Where was the evocation of the spirit of those who travelled on that ‘floating bridge’ of boats of ‘heads and faces’ from a country where decaying corpses littered a land of hoplessness but where millions of tons of potatoes either rotted on the quayside in Dublin, or were shipped to the feed the landed gentry and their subjects in Jerusalem’s green and pleasant land.

Where were the views of the the calvanists, Knox, the Carsons and Connellys, the Pearces, and the Devaleras, the Paisleys and the Glasses, the H-blocks, the dirty protestors, the hunger strikers and the millions who sacrificed a quiet life for their chose cause.

Why why why was that cause so important and why did it find a fertile soil in the western environs of Scotland. How did so many strands of history which touched everyone irrespective of religion, race, gender, or colour result in a tapestry that became a Catholic and Protestant polarisation. Why was all this ignorantly depicted as the preserve of two football clubs in my home city.

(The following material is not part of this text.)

was run lies within 1 eV, other than by the coupling of its spins alone.", "values": [{"distance_Å": 0.25, "screening": 0.162, "electrons": "34 σ, 38 π, 16 δ, 4 φ", "spin": 2, "S²": 2.01, "highest_filled_level_eV": -4.39, "dipole_D": -3.29, "starts_tried": 14}, {"distance_Å": 0.3, "screening": 0.124, "electrons": "33 σ, 39 π, 16 δ, 4 φ", "spin": 2, "S²": 2.01, "highest_filled_level_eV": -3.87, "dipole_D": -4.6, "next_configuration_eV": 0.61, "starts_tried": 15}, {"distance_Å": 0.35, "screening": 0.0973, "electrons": "33 σ, 39 π, 16 δ, 4 φ", "spin": 2, "S²": 2.01, "highest_filled_level_eV": -4.48, "dipole_D": -3.3, "next_configuration_eV": 0.48, "starts_tried": 14}, {"distance_Å": 0.4, "screening": 0.0774, "electrons": "34 σ, 38 π, 16 δ, 4 φ", "spin": 2, "S²": 2.01, "highest_filled_level_eV": -5.44, "dipole_D": -2.41, "starts_tried": 11}, {"distance_Å": 0.45, "screening": 0.0618, "electrons": "34 σ, 38 π, 16 δ, 4 φ", "spin": 2, "S²": 2.01, "highest_filled_level_eV": -5.72, "dipole_D": -1.63, "starts_tried": 10}, {"distance_Å": 0.5, "screening": 0.0497, "electrons": "34 σ, 38 π, 16 δ, 4 φ", "spin": 2, "S²": 2.01, "highest_filled_level_eV": -5.99, "dipole_D": -1.0, "starts_tried": 10}, {"distance_Å": 0.6, "screening": 0.033, "electrons": "33 σ, 39 π, 16 δ, 4 φ", "spin": 2, "S²": 2.01, "highest_filled_level_eV": -5.66, "dipole_D": 0.8, "next_configuration_eV": 0.52, "starts_tried": 11}, {"distance_Å": 0.7, "screening": 0.0227, "electrons": "33 σ, 39 π, 16 δ, 4 φ", "spin": 2, "S²": 2.01, "highest_filled_level_eV": -5.48, "dipole_D": 1.72, "next_configuration_eV": 0.51, "starts_tried": 11}, {"distance_Å": 0.8, "screening": 0.0159, "electrons": "34 σ, 38 π, 16 δ, 4 φ", "spin": 2, "S²": 2.01, "highest_filled_level_eV": -5.39, "dipole_D": 2.11, "next_configuration_eV": 0.37, "starts_tried": 12}, {"distance_Å": 0.9, "screening": 0.0111, "electrons": "34 σ, 38 π, 16 δ, 4 φ", "spin": 2, "S²": 2.05, "highest_filled_level_eV": -5.35, "dipole_D": 3.68, "next_configuration_eV": 0.87, "starts_tried": 16}, {"distance_Å": 1.0, "screening": 0.00761, "electrons": "35 σ, 37 π, 16 δ, 4 φ", "spin": 2, "S²": 2.01, "highest_filled_level_eV": -4.83, "dipole_D": -0.5, "next_configuration_eV": 0.43, "starts_tried": 16}, {"distance_Å": 1.1, "screening": 0.00511, "electrons": "35 σ, 37 π, 16 δ, 4 φ", "spin": 2, "S²": 2.01, "highest_filled_level_eV": -4.34, "dipole_D": -0.62, "next_configuration_eV": 0.78, "starts_tried": 12}, {"distance_Å": 1.2, "screening": 0.00335, "electrons": "36 σ, 36 π, 16 δ, 4 φ", "spin": 0, "S²": 0.0, "highest_filled_level_eV": -4.27, "dipole_D": -2.11, "spin_in_other_methods": {"Hartree–Fock": 2}, "next_configuration_eV": 0.2, "starts_tried": 19}, {"distance_Å": 1.3, "screening": 0.00208, "electrons": "36 σ, 36 π, 16 δ, 4 φ", "spin": 0, "S²": 0.0, "highest_filled_level_eV": -4.69, "dipole_D": -1.33, "next_configuration_eV": 0.81, "starts_tried": 17}, {"distance_Å": 1.4, "screening": 0.00117, "electrons": "36 σ, 36 π, 16 δ, 4 φ", "spin": 0, "S²": 0.0, "highest_filled_level_eV": -4.98, "dipole_D": -0.88, "starts_tried": 17}, {"distance_Å": 1.5, "screening": 0.000525, "electrons": "36 σ, 36 π, 16 δ, 4 φ", "spin": 0, "S²": 0.0, "highest_filled_level_eV": -5.18, "dipole_D": -0.62, "starts_tried": 17}, {"distance_Å": 1.6, "screening": 6.27e-05, "electrons": "36 σ, 36 π, 16 δ, 4 φ", "spin": 0, "S²": 0.0, "highest_filled_level_eV": -5.34, "dipole_D": -0.49, "starts_tried": 21}, {"distance_Å": 1.8, "screening": -0.000483, "electrons": "36 σ, 36 π, 16 δ, 4 φ", "spin": 0, "S²": 0.0, "highest_filled_level_eV": -5.51, "dipole_D": -0.51, "starts_tried": 21}, {"distance_Å": 2.0, "screening": -0.00071, "electrons": "36 σ, 36 π, 16 δ, 4 φ", "spin": 0, "S²": 0.0, "highest_filled_level_eV": -5.53, "dipole_D": -0.78, "starts_tried": 26}]}, "convergence_with_the_basis": [{"distance_Å": 0.4, "r²SCAN_eV": {"double_zeta": 3070.4, "triple_zeta": 3041.7, "quadruple_zeta": 3037.9}, "triple_over_quadruple_in_%": 0.1}, {"distance_Å": 0.8, "r²SCAN_eV": {"double_zeta": 317.2, "triple_zeta": 312.9, "quadruple_zeta": 312.1}, "triple_over_quadruple_in_%": 0.3}, {"distance_Å": 1.3, "r²SCAN_eV": {"double_zeta": 25.71, "triple_zeta": 25.14, "quadruple_zeta": 25.05}, "triple_over_quadruple_in_%": 0.4}, {"distance_Å": 1.5, "r²SCAN_eV": {"double_zeta": 5.845, "triple_zeta": 5.499, "quadruple_zeta": 5.45}, "triple_over_quadruple_in_%": 0.9}], "against_VASP": {"about": "How close VASP's PAW files can come. These are other runs than those above: r²SCAN without spin and with Fermi smearing of 0.3 eV, for the pair and its atoms, so that both codes treat spin and occupations alike. The values are free energies. VASP had its PBE-made files, a cubic box of 11 Å and the stated cutoff. Its error is against PySCF with all electrons, and includes those of its frozen cores, its overlapping spheres, its cutoff and its box, and that of PySCF's basis. The box's reached 3.5% in tests with Cs, at 3 eV. VASP's error is given as a percentage only where the all-electron repulsion is over 3 eV. A null is a run that didn't converge or finish, as VASP's may not where its spheres overlap far.", "values": [{"distance_Å": 0.9, "all_electrons_eV": 194.3, "VASP_eV": {"Si and Pt at 400 eV": 85.78, "Si and Pt_pv at 400 eV": 120.8, "Si_sv_GW and Pt_sv_GW at 900 eV": 233.3}, "error_in_%": {"Si and Pt at 400 eV": -55.9, "Si and Pt_pv at 400 eV": -37.9, "Si_sv_GW and Pt_sv_GW at 900 eV": 20.0}}, {"distance_Å": 1.0, "all_electrons_eV": 119.8, "VASP_eV": {"Si and Pt at 400 eV": 60.41, "Si and Pt_pv at 400 eV": 82.32, "Si_sv_GW and Pt_sv_GW at 900 eV": 137.9}, "error_in_%": {"Si and Pt at 400 eV": -49.6, "Si and Pt_pv at 400 eV": -31.3, "Si_sv_GW and Pt_sv_GW at 900 eV": 15.1}}, {"distance_Å": 1.1, "all_electrons_eV": 73.09, "VASP_eV": {"Si and Pt at 400 eV": 42.43, "Si and Pt_pv at 400 eV": 55.52, "Si_sv_GW and Pt_sv_GW at 900 eV": 80.54}, "error_in_%": {"Si and Pt at 400 eV": -42.0, "Si and Pt_pv at 400 eV": -24.0, "Si_sv_GW and Pt_sv_GW at 900 eV": 10.2}}, {"distance_Å": 1.2, "all_electrons_eV": 43.78, "VASP_eV": {"Si and Pt at 400 eV": 29.1, "Si and Pt_pv at 400 eV": 36.31, "Si_sv_GW and Pt_sv_GW at 900 eV": 46.47}, "error_in_%": {"Si and Pt at 400 eV": -33.5, "Si and Pt_pv at 400 eV": -17.1, "Si_sv_GW and Pt_sv_GW at 900 eV": 6.2}}, {"distance_Å": 1.3, "all_electrons_eV": 25.14, "VASP_eV": {"Si and Pt at 400 eV": 18.8, "Si and Pt_pv at 400 eV": 22.32, "Si_sv_GW and Pt_sv_GW at 900 eV": 26.1}, "error_in_%": {"Si and Pt at 400 eV": -25.2, "Si and Pt_pv at 400 eV": -11.2, "Si_sv_GW and Pt_sv_GW at 900 eV": 3.8}}, {"distance_Å": 1.4, "all_electrons_eV": 13.21, "VASP_eV": {"Si and Pt at 400 eV": 10.76, "Si and Pt_pv at 400 eV": 12.28, "Si_sv_GW and Pt_sv_GW at 900 eV": 13.64}, "error_in_%": {"Si and Pt at 400 eV": -18.5, "Si and Pt_pv at 400 eV": -7.0, "Si_sv_GW and Pt_sv_GW at 900 eV": 3.2}}, {"distance_Å": 1.5, "all_electrons_eV": 5.56, "VASP_eV": {"Si and Pt at 400 eV": 4.717, "Si and Pt_pv at 400 eV": 5.298, "Si_sv_GW and Pt_sv_GW at 900 eV": 5.779}, "error_in_%": {"Si and Pt at 400 eV": -15.2, "Si and Pt_pv at 400 eV": -4.7, "Si_sv_GW and Pt_sv_GW at 900 eV": 3.9}}, {"distance_Å": 1.6, "all_electrons_eV": 0.684, "VASP_eV": {"Si and Pt at 400 eV": 0.441, "Si and Pt_pv at 400 eV": 0.622, "Si_sv_GW and Pt_sv_GW at 900 eV": 0.785}}, {"distance_Å": 1.8, "all_electrons_eV": -4.153, "VASP_eV": {"Si and Pt at 400 eV": -4.131, "Si and Pt_pv at 400 eV": -4.157, "Si_sv_GW and Pt_sv_GW at 900 eV": -4.135}}, {"distance_Å": 2.0, "all_electrons_eV": -5.537, "VASP_eV": {"Si and Pt at 400 eV": -5.506, "Si and Pt_pv at 400 eV": -5.541, "Si_sv_GW and Pt_sv_GW at 900 eV": -5.529}}, {"distance_Å": 2.2, "all_electrons_eV": -5.413, "VASP_eV": {"Si and Pt at 400 eV": -5.393, "Si and Pt_pv at 400 eV": -5.417, "Si_sv_GW and Pt_sv_GW at 900 eV": -5.406}}]}, "run_times": ["a free atom's levels in PySCF, in r²SCAN and then Hartree–Fock, to choose its frozen core, 2 runs (1 atoms): 2 to 10 s each on 16 vCPUs (AMD EPYC).", "all-electron runs of a free atom in PySCF: a search of its configurations in r²SCAN, and then LDA, PBE0, ωB97M-V, Hartree–Fock, MP2 and CCSD(T), 2 runs (1 atoms): 9 to 421 s each on 16 vCPUs (AMD EPYC).", "all-electron runs of the pair at each distance in PySCF: a search of its configurations in r²SCAN, and then LDA, PBE0, ωB97M-V, Hartree–Fock, MP2 and CCSD(T) (2 atoms): 2,543 s on 32 vCPUs (AMD EPYC).", "a search of the pair's configurations, in all-electron Hartree–Fock in PySCF (2 atoms): 1,330 s on 16 vCPUs (AMD EPYC).", "all-electron runs of a free atom in PySCF, from each high-spin filling of its s and d orbitals: r²SCAN, LDA, PBE0, ωB97M-V, Hartree–Fock, MP2 and CCSD(T) (1 atoms): 360 s on 16 vCPUs (AMD EPYC).", "all-electron r²SCAN single points without spin in PySCF, of the pair and its atoms (2 atoms): 172 s on 16 vCPUs (Intel Xeon)."]}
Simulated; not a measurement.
{"material": "amorphous Nb₀.₆Si₀.₄O₂.₃ on GaN", "family": "amorphous insulators on GaN and silicon carbide", "design": {"channel": "GaN", "host": "Nb", "guest": "Si", "share": 0.4, "nitrogen": 0}, "what": "one periodic stack of amorphous Nb₀.₆Si₀.₄O₂.₃ and GaN(0001), with two interfaces", "formula": "Ga120Nb20H18N120O85Si13", "method": "Quenched from the melt with the learned potential PET-MAD, and partly relaxed in r²SCAN with the channel's inner planes held. The barriers use this stack's line-up, HSE06 edges for the channel, and dielectric-dependent PBE0 edges for the vibrating glass. The channel is two mirrored halves, whose backs are capped with hydrogen and face each other across a gap.", "check_against_measurements": {"summary": "Barriers for holes were compared with 18 photoemission values from three groups, mostly of simple oxides on GaN. A change of insulator within one group's values was 0.63 eV off, against 1.03 eV for predicting no change, but among the metal oxides alone it was hardly better than predicting no change. Barriers for electrons failed the same check (1.6 eV off, no better than no change), and oxynitrides, the interface's own dipole and the other properties are unchecked.", "properties": {"barrier for holes": {"bar": "missed, with an error in a change of 0.63 eV, where 0.5 was allowed and predicting no change gives 1.03", "least_change_taken_as_resolved": "0.65 eV"}}, "failed": {"barrier for electrons": "an error in a change of 1.63 eV, against a bar of 0.50 and 1.60 for predicting no change"}}, "known_limit": "Against 12 measured cases on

Where was the cause and effect of each clubs historic identification with the community that claimed fealty?

Where was the honest analysis that apportioned causes, blame, and responsibility.

The answer is simple, it was nowhere to be seen, and all we got was a tabloid (or do we need to use the term ‘compact’ now) piece of populist nonsense which was only not deliberately Machiavellian because those producing it are obviously not clever enough to stage manage their desired message.

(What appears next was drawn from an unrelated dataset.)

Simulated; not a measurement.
{"formula": "Mn2CoSb", "space_group": "Imm2", "property": "orbital make-up of the electronic states", "method": {"name": "r²SCAN, with Löwdin's projections of the states", "program": "our DFT code", "known_error": "In our tests on 61 crystals, our DFT code and VASP agreed within 0.05 eV on a centre and 1 point on a share nine times in ten, but another choice of orbitals often changes a share by 10 to 60% of itself, and typically moves a centre by 0.1 eV, or by 0.3 for an early metal's d and 0.7 for a metal's p."}, "notes": ["Our DFT code projects the states on free atoms' orbitals, made orthogonal by Löwdin's method, and our own script averages over energy, so counts and shares are approximate.", "A shell's centre is the mean energy of the middle 80% of its filled states, over all its element's atoms, and its marks are the means around their 10% and 90% points. Its count includes its share of the bonds, so a formally empty shell has one too.", "Energies are from the Fermi level, and states are counted down to −12 eV, or −17 for Sb 5s and Sb 5p. A shell may have gaps between its marks, so its centre is a mean and needn't be a level. Weight in a distant band can pull a mark far out, and the centre too.", "Densities of states are of both spins, and are converged to about 5%, except beside narrow peaks and in dips. Those at the Fermi level are averaged over about 0.1 eV, so beside a steep edge they take in its tail.", "The rest of the states lies in shells that aren't named, such as most elements' outer s, or in no orbital, as between the atoms. Most metals' empty p shells aren't projected on, so their neighbours' counts and shares take in part of that weight.", "These states are calculated without spin–orbit coupling, which would split Sb 5p.", "The remaining notes are on the crystal's structure and ground state.", "r²SCAN puts the magnetic metals Cr, Fe and Co too low in energy beside many of their compounds, so one that has been made can seem unstable, most of all where that element is among its competing phases.", "r²SCAN can give a metal moments that are too large, or that the real one lacks, and can choose the wrong order.", "r²SCAN's large moments on Mn made several metals' volumes over 5% too large in our tests."], "caution": "The crystal's structure or ground state is in some doubt; see the notes after the results.", "values": {"filled_shells": {"Mn 3d": {"electrons_per_atom": 5.7, "centre_eV": -3.19, "lower_mark_eV": -5.0, "upper_mark_eV": -1.3}, "Co 3d": {"electrons_per_atom": 7.9, "centre_eV": -2.58, "lower_mark_eV": -4.4, "upper_mark_eV": -1.1}, "Sb 5s": {"electrons_per_atom": 1.6, "centre_eV": -11.03, "lower_mark_eV": -12.2, "upper_mark_eV": -5.3}, "Sb 5p": {"electrons_per_atom": 4.0, "centre_eV": -4.85, "lower_mark_eV": -7.0, "upper_mark_eV": -1.5}}, "states_at_the_fermi_level_per_eV_per_atom": 0.57, "mean_states_per_eV_per_atom_in_ranges_from_the_fermi_level": {"−1.5 to 0 eV": 0.57, "−0.3 to 0 eV": 0.48, "0 to 0.3 eV": 0.82, "0 to 1.5 eV": 0.9}, "shares_at_the_fermi_level_percent": {"Mn 3d": 41, "Co 3d": 32, "Sb 5p": 6, "Sb 5s": 4, "the rest": 18}, "states_at_the_fermi_level_per_eV_per_atom_of_its_element": {"Mn 3d": 0.47, "Co 3d": 0.74, "Sb 5s": 0.081, "Sb 5p": 0.14}}, "structure": {"cell": {"a": 3.857, "b": 3.98, "c": 7.893}, "sites": [["Mn", "2a", 0, 0, 0], ["Mn", "2b", 0, 0.5, 0.2524], ["Co", "2a", 0, 0, 0.5149], ["Sb", "2b", 0, 0.5, 0.7556]], "relaxed_in": "r²SCAN", "starting_structure": "a calculated one from the Materials Project"}, "ground_state": {"method": "r²SCAN", "program": "our DFT code", "energy_above_hull_meV_per_atom": 215, "magnetic_order": "antiferromagnetic"}, "notes_on_the_results": {"notes": ["Within 1.5 eV of the Fermi level the density of states, per eV and atom and averaged over about 0.1 eV, is highest (1.31) at +1.40 eV. Within 1.5 eV of the Fermi level it is lowest (0.44) at −0.30 eV.", "The remaining notes are on the crystal's structure and ground state.", "The crystal's relaxation began in space group F-43m with 4 atoms in the primitive cell, and didn't keep that symmetry.", "Against the structure on which the magnetic orders were first compared, the lowest one's relaxation strains the crystal by up to 23.7% and shifts atoms by up to 0.06 Å."]}, "run_times": {"this_property": ["Our DFT code, r²SCAN single point with density of states (8 atoms, 405 k-points, 2,601-point k-mesh for the density of states, spin-polarised): 43 s on 16 vCPUs (AMD EPYC)."]}}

But the damage in many parts of these isles, though not easy to gauge, is as if the superficiality and damning populism was deliberate.

Because it was ‘Panorama’, many will believe that it was the truth, the whole truth and nothing but the truth. Because it was said at all (remember the Sun and the damning of Liverpool supporters) many will have had there own ill-informed prejudices further fuelled, and as a consequence the quest to find an answer has been ill-served.

I know that many will say that the programme was never going to be able to cover such a subject with any serious degree of rigour, and any considered viewpoint would agree with this.

Simply put then the answer was not to deal with it at all in the medium employed. To pretend to be treating such an encyclopaedic question with all the sensationalism of a page 3 hack resulted unsurprisingly in ....page 3.

So to go back to the BBC charter, I am afraid it definitely didn’t inform, it certainly didn’t educate, and in so far as entertainment goes well I suppose I did laugh at it quite a bit.